▶ **Task goal**
Starting with the line containing "Ta2FeCo2 (Immm), held" and going on through the line containing "LuHfF7 (P21/c), relaxed", return the lines of the data below exactly, and only those.
Start of Input records
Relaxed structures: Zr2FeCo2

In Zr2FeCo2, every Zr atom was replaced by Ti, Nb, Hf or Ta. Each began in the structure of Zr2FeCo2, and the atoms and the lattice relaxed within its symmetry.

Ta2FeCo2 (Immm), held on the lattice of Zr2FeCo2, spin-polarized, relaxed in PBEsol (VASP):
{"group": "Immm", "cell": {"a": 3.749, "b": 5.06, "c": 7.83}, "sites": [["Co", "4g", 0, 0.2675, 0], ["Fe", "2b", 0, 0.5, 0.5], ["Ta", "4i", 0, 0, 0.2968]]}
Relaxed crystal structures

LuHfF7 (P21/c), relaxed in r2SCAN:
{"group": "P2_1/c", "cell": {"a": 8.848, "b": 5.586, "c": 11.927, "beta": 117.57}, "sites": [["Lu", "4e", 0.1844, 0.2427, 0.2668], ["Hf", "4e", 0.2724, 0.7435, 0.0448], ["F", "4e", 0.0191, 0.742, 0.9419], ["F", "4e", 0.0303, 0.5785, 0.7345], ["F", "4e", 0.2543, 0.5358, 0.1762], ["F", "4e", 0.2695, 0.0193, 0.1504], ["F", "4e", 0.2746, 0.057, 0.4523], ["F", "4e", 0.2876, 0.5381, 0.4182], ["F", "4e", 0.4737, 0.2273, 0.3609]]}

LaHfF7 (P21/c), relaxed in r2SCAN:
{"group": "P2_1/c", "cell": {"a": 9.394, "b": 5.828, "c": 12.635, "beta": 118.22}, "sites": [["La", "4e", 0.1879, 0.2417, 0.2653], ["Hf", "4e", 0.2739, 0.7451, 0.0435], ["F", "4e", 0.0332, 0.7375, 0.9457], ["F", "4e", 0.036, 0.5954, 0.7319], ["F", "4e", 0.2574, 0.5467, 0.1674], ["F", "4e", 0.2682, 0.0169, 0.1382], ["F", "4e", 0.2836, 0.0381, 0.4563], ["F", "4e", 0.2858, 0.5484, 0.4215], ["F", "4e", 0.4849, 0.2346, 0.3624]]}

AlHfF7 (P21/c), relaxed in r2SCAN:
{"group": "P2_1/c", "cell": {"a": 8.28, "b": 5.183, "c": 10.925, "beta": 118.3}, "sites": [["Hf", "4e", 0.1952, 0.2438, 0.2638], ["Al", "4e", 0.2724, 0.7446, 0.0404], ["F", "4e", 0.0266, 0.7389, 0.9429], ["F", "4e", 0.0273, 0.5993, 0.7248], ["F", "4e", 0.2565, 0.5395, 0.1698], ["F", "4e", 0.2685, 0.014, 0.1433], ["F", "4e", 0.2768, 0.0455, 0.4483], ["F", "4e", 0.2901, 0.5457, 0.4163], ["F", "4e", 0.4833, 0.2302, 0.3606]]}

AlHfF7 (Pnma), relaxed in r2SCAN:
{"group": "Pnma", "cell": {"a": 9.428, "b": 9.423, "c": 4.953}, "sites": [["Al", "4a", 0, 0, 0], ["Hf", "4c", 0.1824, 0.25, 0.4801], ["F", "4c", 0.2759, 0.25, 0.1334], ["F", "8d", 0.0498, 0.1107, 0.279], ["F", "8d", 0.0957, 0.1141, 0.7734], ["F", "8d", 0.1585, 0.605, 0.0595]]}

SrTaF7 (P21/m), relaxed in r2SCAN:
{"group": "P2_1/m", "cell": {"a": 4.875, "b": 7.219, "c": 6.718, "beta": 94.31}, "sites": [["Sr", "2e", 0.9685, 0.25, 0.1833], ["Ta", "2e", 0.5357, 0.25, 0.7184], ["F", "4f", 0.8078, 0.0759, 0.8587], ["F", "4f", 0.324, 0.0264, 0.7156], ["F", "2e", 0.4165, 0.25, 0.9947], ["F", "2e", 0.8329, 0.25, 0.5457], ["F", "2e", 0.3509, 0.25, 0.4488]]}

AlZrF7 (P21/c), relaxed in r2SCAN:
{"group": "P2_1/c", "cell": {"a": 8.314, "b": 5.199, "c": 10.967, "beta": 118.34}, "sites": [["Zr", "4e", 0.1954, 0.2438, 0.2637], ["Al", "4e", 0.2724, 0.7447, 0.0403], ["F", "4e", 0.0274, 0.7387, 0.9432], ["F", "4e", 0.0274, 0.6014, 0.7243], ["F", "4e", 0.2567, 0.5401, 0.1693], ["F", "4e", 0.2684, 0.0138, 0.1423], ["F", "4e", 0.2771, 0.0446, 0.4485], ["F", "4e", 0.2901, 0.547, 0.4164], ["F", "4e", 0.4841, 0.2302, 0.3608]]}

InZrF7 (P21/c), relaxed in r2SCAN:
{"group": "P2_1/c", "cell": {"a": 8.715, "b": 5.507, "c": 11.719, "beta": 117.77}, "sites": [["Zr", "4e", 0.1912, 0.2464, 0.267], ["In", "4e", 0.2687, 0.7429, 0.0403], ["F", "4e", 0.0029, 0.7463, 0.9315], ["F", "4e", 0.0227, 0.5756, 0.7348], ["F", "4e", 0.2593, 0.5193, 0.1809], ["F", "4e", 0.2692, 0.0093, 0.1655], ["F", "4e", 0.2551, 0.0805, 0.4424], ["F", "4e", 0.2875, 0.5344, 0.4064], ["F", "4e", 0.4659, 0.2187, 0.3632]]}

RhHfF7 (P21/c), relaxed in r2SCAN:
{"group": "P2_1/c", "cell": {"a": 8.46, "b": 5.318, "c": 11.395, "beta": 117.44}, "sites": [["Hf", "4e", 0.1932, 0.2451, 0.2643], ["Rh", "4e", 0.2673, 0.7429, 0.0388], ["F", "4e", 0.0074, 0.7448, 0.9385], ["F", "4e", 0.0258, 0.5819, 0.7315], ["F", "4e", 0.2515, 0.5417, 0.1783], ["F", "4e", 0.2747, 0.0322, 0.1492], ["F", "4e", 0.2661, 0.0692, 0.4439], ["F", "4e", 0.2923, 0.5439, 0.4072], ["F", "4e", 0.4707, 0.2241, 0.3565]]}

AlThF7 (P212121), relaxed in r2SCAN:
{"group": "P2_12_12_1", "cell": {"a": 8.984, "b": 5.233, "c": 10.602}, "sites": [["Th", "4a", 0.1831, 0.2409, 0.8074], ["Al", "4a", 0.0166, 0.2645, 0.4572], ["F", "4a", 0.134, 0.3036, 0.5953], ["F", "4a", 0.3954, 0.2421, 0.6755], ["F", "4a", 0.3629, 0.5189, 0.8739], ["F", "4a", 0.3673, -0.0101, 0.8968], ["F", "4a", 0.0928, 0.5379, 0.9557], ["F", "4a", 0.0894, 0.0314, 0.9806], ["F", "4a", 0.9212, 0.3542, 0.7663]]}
End of Input records
▶ **Response to this task**
Ta2FeCo2 (Immm), held on the lattice of Zr2FeCo2, spin-polarized, relaxed in PBEsol (VASP):
{"group": "Immm", "cell": {"a": 3.749, "b": 5.06, "c": 7.83}, "sites": [["Co", "4g", 0, 0.2675, 0], ["Fe", "2b", 0, 0.5, 0.5], ["Ta", "4i", 0, 0, 0.2968]]}
Relaxed crystal structures

LuHfF7 (P21/c), relaxed in r2SCAN:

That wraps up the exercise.